Now we have a linear differntial equation; our next step is to get an "integrating factor" (check your notes):

$\displaystyle \mu = e^{\int\frac{1}{x}}dx\Rightarrow \mu = e^{ln(x)} \Rightarrow \mu = x$

Multiplying both sides by the integrating factor:

$\displaystyle x(y'+\frac{y}{x})=x(\frac{e^{x}}{x}) \Rightarrow xy'+y=e^{x}$

It is here that you need to convince yourself that $\displaystyle xy'+y$, is just y times the integrating factor x, differentiated with respect to x (xy = y+xy').

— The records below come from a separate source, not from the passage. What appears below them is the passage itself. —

{"formula": "amorphous InGaZnO4 (cooled at 3 K/ps)", "case": "O atom (bonded to 2 Ga and 2 Zn; 2.72 Å from the defect) at an O vacancy holding one H (charge -1; as H on metal; the missing O was bonded to 2 In, 1 Ga and 1 Zn; nearest metals Zn at 1.7 Å, Ga at 1.7 Å, In at 2.0 Å, In at 2.3 Å and Zn at 3.2 Å)", "xc": "LAK on r2SCAN geometries", "remark": "such values missed their lab check; a learned potential made the glass; it may ionize in a larger cell; metals trap two of the electrons, and in HSE06 such forms are almost never as stable as charge +1", "¹⁷O C_Q [MHz]": 3.34}
{"formula": "surface reaction BH3_ads → BH2_ads + H_ads on Rh(111) with 7.0 × 10¹⁴ cm⁻² of preadsorbed Cl", "case": "1.01 nm² cell", "xc": "rev-vdW-DF2", "B-H bond length in the transition state (breaking bond) [Å]": 2.02, "ν‡ (magnitude of the imaginary frequency, fixed slab) [1/cm]": 89, "net adsorbate charge at the transition state from Bader analysis [e]": 0.21}
{"formula": "bare (0001)-oriented β-Si3N4 surface", "case": "surface Si atom (bonded to 3 N, and to C of the adsorbate; 0.2 Å below the adsorbate-free surface's top heavy atom; one of 3 alike) beside reacted InMe3 (split into In (on N) and 3 × CH3 (on Si)), coverage 0.67 per nm²", "xc": "HSE06 ΔSCF on r2SCAN+rVV10 geometries", "remark": "its lab check passed, but had no case like this; the surface is metastable, as it has a lower form; other products may be lower", "EB(Si 2p3/2) (adsorbate-free surface E_vac = 0, calibrated to one experimental line) [eV]": 106.92, "EB(Si 2p3/2) − EB(substrate Si 2p3/2) [eV]": 0.11}
{"formula": "bare (110) face of molybdenum", "case": "H2 adsorbed on a full inhibitor layer of ethanol (bound by EtOH → C2H5O* + ½ H2; 5.9 per nm²), 1.54 nm² cell, gas at 10 Pa", "xc": "transition-state theory on optB88-vdW//r2SCAN+rVV10", "remark": "r2SCAN+rVV10 missed its lab check on layers' densities and losses; the reference surface relaxed to a lower form", "log10(equilibrium coverage) of the molecularly adsorbed species at 250 °C, as a fraction of sites and with reactions neglected": -6.6}
{"formula": "F2 on clean NiSi(010) (Pnma setting, b the shortest axis)", "case": "coverage 0.89 per nm², reacted: split into 2 × F (on Si), 1 F-F bond opened", "xc": "vdW-DF2", "remark": "the thin slab distorts; the surface is metastable, as it has a lower form", "shortest F_ads–Si_surf bond distance [Å]": 1.64}
{"formula": "isolated neutral Ti–Cu diatomic system", "case": "lowest electronic state found, head-on collision, by centre-of-mass energy", "xc": "scalar-relativistic ωB97M-V", "remark": "not checked against measurements", "distance of closest approach r0 at E = 1 eV [Å]": 1.821, "distance of closest approach r0 at E = 3 eV [Å]": 1.667, "distance of closest approach r0 at E = 10 eV [Å]": 1.419, "distance of closest approach r0 at E = 30 eV [Å]": 1.186, "distance of closest approach r0 at E = 100 eV [Å]": 0.934, "distance of closest approach r0 at E = 300 eV [Å]": 0.712}
{"formula": "atomic hydrogen incorporated interstitially in tetragonal WSi2 just below its Si-terminated (112) facet", "case": "the most weakly bound atom of an adsorbed layer of 9.7 H atoms/nm² (8 per cell), with the others left on the surface, most stable site up to 2.15 Å deep", "xc": "rev-vdW-DF2", "remark": "this method missed its lab check on pure metals", "energy with respect to surface-adsorbed H [eV]": 1.16}
{"formula": "a-In–Ga–Zn–O with cation ratio In:Ga:Zn = 2:1:1", "case": "O atom (bonded to 2 In and 1 Ga; 2.47 Å from the defect) at an O vacancy (charge 0; the missing O was bonded to 1 In and 2 Ga; nearest metals Ga at 1.6 Å, Ga at 1.6 Å, In at 2.1 Å, Zn at 3.2 Å and In at 3.2 Å)", "xc": "LAK on r2SCAN geometries", "remark": "such values missed their lab check; a learned potential made the glass", "¹⁷O C_Q [MHz]": 4.88}
{"formula": "[In(HSO4)(H2O)5]²⁺(aq) ⇌ [In(SO4)(H2O)5]⁺(aq) + H⁺(aq)", "case": "ligand, in any protonation state: sulfate", "xc": "r2SCAN-D4/SMD//B3LYP-D4 with 12 explicit outer waters", "remark": "the same calculation in ωB97M-V/SMD missed its lab check; the method's mean absolute error on like measurements is 2.6 log units", "dissociation constant (pKa, 25 °C)": -5.2}
{"formula": "lone Bi atom on a substrate-free h-BN monolayer having a single vacancy at an B site", "xc": "r2SCAN+rVV10", "remark": "this method missed its lab check; the saddle is unconfirmed", "energy at the penetration transition state, referenced to the free atom [eV]": -0.21, "saddle-point energy for Bi permeation through the sheet, relative to bulk Bi [eV]": 2.34, "energy difference between the penetration transition state and an adatom on the pristine sheet, positive if the transition state is higher [eV]": -0.03}
{"formula": "bare W(110) following hydrogen adsorption, 28.3 × 10¹⁴ cm⁻² H added", "case": "0.85 nm² cell", "xc": "r2SCAN+rVV10", "Q_Bader (mean) of added H bound to 2 W [e]": -0.27, "mean H-W bond length for added H bonded to 2 W [Å]": 1.864}
{"formula": "the gas-phase reaction Be(OEt)2 → Be(OH)(OEt) + C2H4", "xc": "transition-state theory on PBE0-D3(BJ)", "remark": "not checked against measurements", "log10 of the high-pressure-limit unimolecular rate constant k∞ in s⁻¹ at 200 °C": -16.1, "log10 of the high-pressure-limit unimolecular rate constant k∞ in s⁻¹ at 300 °C": -10.9, "log10 of the high-pressure-limit unimolecular rate constant k∞ in s⁻¹ at 400 °C": -7.2}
Computed values

formula	space group	case	method	remark	result	experiment
Ba4Sr2Se3Te3	P-1	-	PBEsol	-	static k value 13	-
MoSi<sub>2</sub>Ti<sub>3</sub>	Fmm2	uniaxial strain ε = +2% along [010]	rVV10	-	DOS within ~0.2 eV of E<sub>F</sub> 0.817 states/eV per atom; strain energy 4.928 meV atom⁻¹; uniaxial stress (tension positive) 5.273 GPa	-
CCaFLiO<sub>3</sub>	P-6m2	-	HSE06	-	computed E<sub>g</sub> 5.6 eV	-
Cu<sub>5</sub>NiPt<sub>2</sub>	I4/mmm	-	EAM (force field)	-	Hill shear modulus 55.79 GPa; aggregate Young's modulus Y (VRH) 151.1 GPa; ω<sub>max</sub>(Γ) of the simulation cell 283.4 1/cm; ΔE<sub>mix</sub> vs. Pm-3m PtNi<sub>3</sub> and Pm-3m PtCu<sub>3</sub> 2.342 meV atom⁻¹; Poisson's ratio (Voigt–Reuss–Hill average) 0.354; v<sub>L</sub> (polycrystal) 4.268 km s⁻¹	-
AsBaBiO<sub>6</sub>	P312	-	MACE-MPA-0 (machine-learned potential)	-	average volume per atom 16 Å³ per atom	-
Mo<sub>3</sub>Ti	P4/nmm	-	HSE06	-	computed E<sub>g</sub> 0.0 eV	-
Ag<sub>3</sub>BrF<sub>4</sub>Na<sub>2</sub>	Cm	-	HSE06	doubtful: the cell and its end members may not have kept one structure	ΔE<sub>mix</sub> vs. I4/m Ag<sub>5</sub>F<sub>4</sub>Br and I4/m Na<sub>5</sub>F<sub>4</sub>Br -2.750 meV atom⁻¹	-
GeSi<sub>3</sub>	P3m1	-	MVS	-	computed E<sub>g</sub> 0.7 eV	-
Ta3In	P4/mmm	+1.2% biaxial strain in the (100) plane	PBEsol	-	computed E<sub>g</sub> 0.0 eV	-
Al<sub>2</sub>C<sub>4</sub>Mo<sub>3</sub>W<sub>3</sub>	P-3m1	-	HISS	-	DOS within ~0.4 eV of E<sub>F</sub> 0.542 states/eV per atom	-
Mg3AlB8	P6/mmm	-	PBEsol	-	average volume per atom 9 Å³ per atom	-
AlH<sub>6</sub>K<sub>2</sub>Li	Fm-3m	biaxially strained by +1.6% in the (001) plane	WC	-	average volume per atom 12 Å³ per atom	-
CdSnO3	Cmcm	-	PBEsol	-	hole effective mass (harmonic mean over directions) 2.725 mₑ	-
Sb<sub>2</sub>Se<sub>2</sub>Te	R-3m	-	HSE12s+SOC	-	computed minimum direct energy gap 0.461 eV	-
orthorhombic perovskite lanthanum yttrium oxide	-	under 3 GPa	PBEsol	-	frequency of the lowest Γ-point optical mode (negative values denote imaginary frequencies) 65.25 1/cm; orientationally averaged electronic relative permittivity ε<sub>r</sub>,∞ 4.672; zero-frequency electronic refractive index (directional average) 2.162	-
AsCa<sub>4</sub>OSb	I4mm	biaxially strained by -0.8% in the (100) plane	PBEsol	-	frequency of the lowest Γ-point optical mode (negative values denote imaginary frequencies) 88.85 1/cm	-
rocksalt magnesium selenide	-	(001)-plane biaxial strain: -3%, cell clamped out of plane	r²SCAN	-	strain energy 21.13 meV atom⁻¹; average in-plane stress (tensile positive) -5.974 GPa	-
GeHfIrLi	F-43m	-	r²SCAN	-	crystal density 12.49 g/cm^3; avg. NN distance r<sub>NN</sub> 2.689 Å; length of lattice vector a 6.210 Å; avg. NN distance at the Ge site (8 neighbors) 2.689 Å	-
CrIrRu<sub>5</sub>Ti	Amm2	-	HSE06	without LO-TO splitting	highest-frequency Γ mode without LO–TO splitting 240 1/cm	-
AsBiSb<sub>2</sub>Sc<sub>4</sub>	P2/m	biaxially strained by -1.2% in the (001) plane	PET-OMAD-S (machine-learned potential)	-	frequency of the lowest Γ-point optical mode (negative values denote imaginary frequencies) 60.63 1/cm	-
CoPt<sub>8</sub>	I4/mmm	biaxially strained by +1.5% in the (001) plane	PBEsol	-	magnetic moment 0.4 μB/atom	-
B<sub>8</sub>CaNb<sub>2</sub>Zr	Immm	-	HSE06	-	computed E<sub>g</sub> 0.0 eV	-
Li2GeS3	Cc	-	evGW0@r2SCAN	-	computed E<sub>g</sub> 4.7 eV	-
Au<sub>2</sub>HfTi	P4mm	-	r²SCAN	-	resistivity ρ at 300 K 18 uOhm cm	-
Mn2GaC	C2/m	-	LDA	-	computed E<sub>g</sub> 0.0 eV	-
MgO (magnesium oxide)	-	uniaxial strain ε = -1% along [001]	LAK	-	strain energy 0.880 meV atom⁻¹; uniaxial stress (tension positive) -2.864 GPa	-
fluorite CdF2	Fm-3m	-	HISS+SOC	-	computed E<sub>g</sub> 6.4 eV	band gap 8.0 eV (approximate value)
In3BN2P2	P3m1	-	PBEsol	without LO-TO splitting	highest-frequency Γ mode without LO–TO splitting 908 1/cm	-
AuCs<sub>5</sub>I<sub>4</sub>	I4/mmm	-	r²SCAN	-	enthalpy of formation -1.6 eV per atom	-
AuSbSn	P3m1	under 1.5 GPa	PET-MAD-S 1.6 (machine-learned potential)	doubtful: it relaxed to a cell whose proportions differ from the given one's by over 8%	frequency of the lowest Γ-point optical mode (negative values denote imaginary frequencies) 78.70 1/cm	-
Pt (platinum)	-	biaxially strained by +1.5% in the (111) plane	GFN1-xTB (tight binding)	-	strain energy -3.624 meV atom⁻¹; average in-plane stress (tensile positive) -0.906 GPa	-
BiCsKRb	F-43m	-	PET-MAD-S 1.6+D3(BJ) (machine-learned potential)	-	enthalpy of formation -0.6 eV per atom	-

Therefore we can write the left hand side as:

$\displaystyle (xy)'=e^{x}$

Integrating both sides:

$\displaystyle \int (xy)'=\int e^{x}dx \Rightarrow xy=e^{x}+C \Rightarrow y=\frac{e^{x}+C}{x}$

Now we just need to solve for C to get a specific solution to this differential, with x=1, and y=e+1:

$\displaystyle e+1=e^{1}+C \Rightarrow e-e+1=C \Rightarrow 1=C$

Therefore our final solution is

$\displaystyle y=y=\frac{e^{x}+1}{x}$

See if you can try this one using the exact same methods:

$\displaystyle y'=x^{3}-2xy; y(1)=2$